* What the task asks *
Report only how many lines below include "scandium".

* Data provided *
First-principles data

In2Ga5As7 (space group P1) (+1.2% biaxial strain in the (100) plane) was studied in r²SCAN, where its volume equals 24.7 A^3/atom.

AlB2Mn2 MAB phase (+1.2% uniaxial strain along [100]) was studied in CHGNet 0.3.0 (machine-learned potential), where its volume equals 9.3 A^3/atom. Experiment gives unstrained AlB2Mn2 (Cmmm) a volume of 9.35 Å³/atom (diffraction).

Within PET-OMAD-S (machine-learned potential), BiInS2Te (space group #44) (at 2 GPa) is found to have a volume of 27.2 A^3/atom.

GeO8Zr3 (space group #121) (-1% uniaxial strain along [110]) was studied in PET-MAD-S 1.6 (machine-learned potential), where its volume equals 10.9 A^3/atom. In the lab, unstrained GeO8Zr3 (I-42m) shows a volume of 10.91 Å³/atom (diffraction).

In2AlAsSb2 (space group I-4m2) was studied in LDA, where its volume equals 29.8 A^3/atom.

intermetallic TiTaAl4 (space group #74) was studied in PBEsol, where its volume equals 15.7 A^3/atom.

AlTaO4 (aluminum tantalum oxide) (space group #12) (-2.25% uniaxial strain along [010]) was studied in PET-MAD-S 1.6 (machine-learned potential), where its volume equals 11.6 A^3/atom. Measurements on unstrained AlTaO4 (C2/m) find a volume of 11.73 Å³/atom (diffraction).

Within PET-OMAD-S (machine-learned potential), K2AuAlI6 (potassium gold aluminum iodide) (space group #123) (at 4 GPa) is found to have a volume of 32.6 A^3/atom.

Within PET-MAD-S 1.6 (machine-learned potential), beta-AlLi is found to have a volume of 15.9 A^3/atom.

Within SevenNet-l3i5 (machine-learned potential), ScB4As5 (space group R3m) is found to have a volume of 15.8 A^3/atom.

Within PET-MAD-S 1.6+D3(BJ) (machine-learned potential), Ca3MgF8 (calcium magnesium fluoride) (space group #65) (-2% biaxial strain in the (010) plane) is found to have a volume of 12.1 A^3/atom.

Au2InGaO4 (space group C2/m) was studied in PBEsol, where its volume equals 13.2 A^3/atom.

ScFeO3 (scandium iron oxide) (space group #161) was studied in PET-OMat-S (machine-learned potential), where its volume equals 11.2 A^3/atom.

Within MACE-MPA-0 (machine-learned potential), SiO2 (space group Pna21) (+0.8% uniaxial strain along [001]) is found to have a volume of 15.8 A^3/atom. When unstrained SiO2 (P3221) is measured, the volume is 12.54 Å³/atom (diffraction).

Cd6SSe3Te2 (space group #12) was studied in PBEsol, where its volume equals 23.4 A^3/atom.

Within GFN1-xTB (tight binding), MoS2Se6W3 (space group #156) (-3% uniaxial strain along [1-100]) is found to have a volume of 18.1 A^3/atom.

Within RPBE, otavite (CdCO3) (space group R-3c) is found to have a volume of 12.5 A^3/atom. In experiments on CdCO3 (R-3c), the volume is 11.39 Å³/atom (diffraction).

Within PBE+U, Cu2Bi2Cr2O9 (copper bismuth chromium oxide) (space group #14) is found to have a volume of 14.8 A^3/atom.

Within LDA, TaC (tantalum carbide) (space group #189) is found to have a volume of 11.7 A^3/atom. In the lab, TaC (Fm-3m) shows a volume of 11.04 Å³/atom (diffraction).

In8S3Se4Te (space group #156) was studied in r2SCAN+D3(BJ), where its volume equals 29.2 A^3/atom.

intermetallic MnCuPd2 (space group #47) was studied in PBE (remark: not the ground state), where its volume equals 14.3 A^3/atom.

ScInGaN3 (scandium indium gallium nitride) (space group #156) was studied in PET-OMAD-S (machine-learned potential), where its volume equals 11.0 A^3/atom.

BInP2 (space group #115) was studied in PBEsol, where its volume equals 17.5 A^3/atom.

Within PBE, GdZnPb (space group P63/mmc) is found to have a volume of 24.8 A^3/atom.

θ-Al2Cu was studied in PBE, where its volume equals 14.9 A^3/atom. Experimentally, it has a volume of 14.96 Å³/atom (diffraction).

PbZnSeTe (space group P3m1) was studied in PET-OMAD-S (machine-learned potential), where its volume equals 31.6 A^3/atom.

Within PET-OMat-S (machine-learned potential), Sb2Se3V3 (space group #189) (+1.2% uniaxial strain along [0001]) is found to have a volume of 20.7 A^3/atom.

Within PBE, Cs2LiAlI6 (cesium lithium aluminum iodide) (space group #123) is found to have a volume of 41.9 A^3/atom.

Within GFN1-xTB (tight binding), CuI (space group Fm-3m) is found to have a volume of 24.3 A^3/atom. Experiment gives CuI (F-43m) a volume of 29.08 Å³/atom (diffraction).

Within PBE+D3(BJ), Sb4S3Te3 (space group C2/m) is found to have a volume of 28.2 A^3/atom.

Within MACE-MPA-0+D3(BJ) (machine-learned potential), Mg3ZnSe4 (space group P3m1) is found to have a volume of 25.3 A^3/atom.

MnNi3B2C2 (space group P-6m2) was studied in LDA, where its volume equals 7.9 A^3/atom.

* Response area *
2